- **EXERCISE DETAILS**: According to the text about the Husky brought home from Colorado, what other activity did the tattoo artist run?

Why the best solutions live outside the rulebook.

A couple years ago, we went to Colorado and came back with a Siberian Husky. You know, as one does.

My daughter who was 16 years old at the time was getting a tattoo (that's a different story), and the artist just happened to also run a husky training program for service dogs. Because, of course.

One of the dogs was a sweet, four-year-old, battle-scarred Husky named Nyx who was "unofficially trained" and needed a home. She'd been attacked by another dog but survived. The place said, "She's not certified, but she's just as good. You won't have any trouble getting her on the plane."

We said, "...okay."

So they gave us the paperwork. They gave us the service vest. They even had a vet who signed off on everything. And as luck would have it, we were flying home first class. Not because we splurged, but because tickets were weirdly cheap. Extra legroom, more space for the dog. The whole setup was almost suspiciously easy.

She slept the whole flight. Quiet. Calm. Sweet as ever. A perfect service dog performance from a dog who, it turns out, can't even sit on command.

- **RECORD EXCERPTS**:
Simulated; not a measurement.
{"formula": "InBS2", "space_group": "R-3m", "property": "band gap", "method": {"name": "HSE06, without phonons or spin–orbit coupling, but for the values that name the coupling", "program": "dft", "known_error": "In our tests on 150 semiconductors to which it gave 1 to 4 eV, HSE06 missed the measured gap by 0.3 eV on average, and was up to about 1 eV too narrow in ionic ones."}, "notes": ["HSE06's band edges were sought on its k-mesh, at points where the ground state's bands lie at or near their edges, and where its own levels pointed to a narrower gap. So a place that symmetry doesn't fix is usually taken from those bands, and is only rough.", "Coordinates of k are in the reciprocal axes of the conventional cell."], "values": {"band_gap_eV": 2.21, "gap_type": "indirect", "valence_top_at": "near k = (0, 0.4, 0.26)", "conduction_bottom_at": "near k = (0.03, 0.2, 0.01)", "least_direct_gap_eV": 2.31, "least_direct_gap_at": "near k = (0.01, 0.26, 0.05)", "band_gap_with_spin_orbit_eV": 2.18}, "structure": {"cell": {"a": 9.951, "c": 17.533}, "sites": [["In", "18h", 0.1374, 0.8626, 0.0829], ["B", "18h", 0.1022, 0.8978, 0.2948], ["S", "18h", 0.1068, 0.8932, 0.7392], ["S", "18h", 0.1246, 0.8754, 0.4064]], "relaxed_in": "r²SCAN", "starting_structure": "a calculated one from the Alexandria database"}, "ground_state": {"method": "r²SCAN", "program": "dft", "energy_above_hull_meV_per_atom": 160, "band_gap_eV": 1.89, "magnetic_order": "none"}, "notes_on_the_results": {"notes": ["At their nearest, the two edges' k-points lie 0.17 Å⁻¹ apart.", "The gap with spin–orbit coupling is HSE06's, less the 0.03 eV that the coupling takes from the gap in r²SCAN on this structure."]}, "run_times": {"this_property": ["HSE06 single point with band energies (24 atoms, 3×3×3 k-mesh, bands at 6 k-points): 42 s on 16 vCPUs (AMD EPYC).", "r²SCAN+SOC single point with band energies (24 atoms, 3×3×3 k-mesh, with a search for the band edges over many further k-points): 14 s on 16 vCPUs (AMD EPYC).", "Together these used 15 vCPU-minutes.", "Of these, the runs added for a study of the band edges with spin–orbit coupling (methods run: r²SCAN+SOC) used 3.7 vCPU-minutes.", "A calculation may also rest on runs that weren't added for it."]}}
...
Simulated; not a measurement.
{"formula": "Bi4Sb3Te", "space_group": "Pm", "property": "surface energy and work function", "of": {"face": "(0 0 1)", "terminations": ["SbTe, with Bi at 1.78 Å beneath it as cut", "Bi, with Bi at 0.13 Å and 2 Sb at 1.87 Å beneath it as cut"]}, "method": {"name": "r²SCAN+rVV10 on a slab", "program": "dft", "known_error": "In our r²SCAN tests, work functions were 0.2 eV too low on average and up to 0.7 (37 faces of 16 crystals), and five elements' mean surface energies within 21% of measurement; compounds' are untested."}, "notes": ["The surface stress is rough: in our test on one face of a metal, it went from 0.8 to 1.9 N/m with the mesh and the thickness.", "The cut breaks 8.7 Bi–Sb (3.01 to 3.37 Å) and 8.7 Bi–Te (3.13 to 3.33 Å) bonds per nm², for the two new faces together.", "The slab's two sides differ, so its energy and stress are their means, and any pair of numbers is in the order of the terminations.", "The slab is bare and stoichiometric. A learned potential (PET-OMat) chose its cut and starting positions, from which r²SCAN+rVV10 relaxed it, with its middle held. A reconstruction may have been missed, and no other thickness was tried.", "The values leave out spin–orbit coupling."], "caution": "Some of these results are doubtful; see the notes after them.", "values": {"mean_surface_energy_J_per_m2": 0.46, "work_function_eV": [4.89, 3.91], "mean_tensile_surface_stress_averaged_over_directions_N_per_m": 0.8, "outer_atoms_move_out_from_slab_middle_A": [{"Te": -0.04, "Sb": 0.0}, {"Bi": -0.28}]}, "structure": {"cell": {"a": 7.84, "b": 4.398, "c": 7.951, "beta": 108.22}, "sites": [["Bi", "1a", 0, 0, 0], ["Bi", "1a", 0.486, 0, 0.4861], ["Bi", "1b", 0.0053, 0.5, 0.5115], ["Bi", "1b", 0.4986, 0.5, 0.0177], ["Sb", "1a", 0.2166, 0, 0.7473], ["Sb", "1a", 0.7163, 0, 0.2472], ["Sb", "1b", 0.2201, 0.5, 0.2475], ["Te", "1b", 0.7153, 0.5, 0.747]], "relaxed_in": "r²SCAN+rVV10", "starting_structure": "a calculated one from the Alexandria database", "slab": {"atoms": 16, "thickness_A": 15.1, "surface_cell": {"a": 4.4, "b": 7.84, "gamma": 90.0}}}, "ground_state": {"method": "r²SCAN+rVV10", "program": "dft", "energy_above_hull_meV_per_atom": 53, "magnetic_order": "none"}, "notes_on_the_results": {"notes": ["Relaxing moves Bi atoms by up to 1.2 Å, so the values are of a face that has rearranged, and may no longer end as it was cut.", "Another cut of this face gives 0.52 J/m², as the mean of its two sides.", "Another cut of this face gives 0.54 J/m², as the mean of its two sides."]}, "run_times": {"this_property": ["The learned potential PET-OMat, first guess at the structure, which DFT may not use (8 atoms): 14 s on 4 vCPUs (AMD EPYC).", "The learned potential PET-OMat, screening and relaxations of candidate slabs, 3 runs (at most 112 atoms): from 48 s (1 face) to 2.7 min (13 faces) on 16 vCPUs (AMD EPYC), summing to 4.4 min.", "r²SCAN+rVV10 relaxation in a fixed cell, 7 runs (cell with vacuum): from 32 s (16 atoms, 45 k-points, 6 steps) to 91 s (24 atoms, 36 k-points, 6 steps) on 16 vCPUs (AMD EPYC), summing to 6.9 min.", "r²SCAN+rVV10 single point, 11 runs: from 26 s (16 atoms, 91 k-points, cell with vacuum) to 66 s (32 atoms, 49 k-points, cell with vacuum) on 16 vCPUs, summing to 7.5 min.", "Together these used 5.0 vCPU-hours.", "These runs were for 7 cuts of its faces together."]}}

- **REPLY TO THE TASK**: A husky training program for service dogs.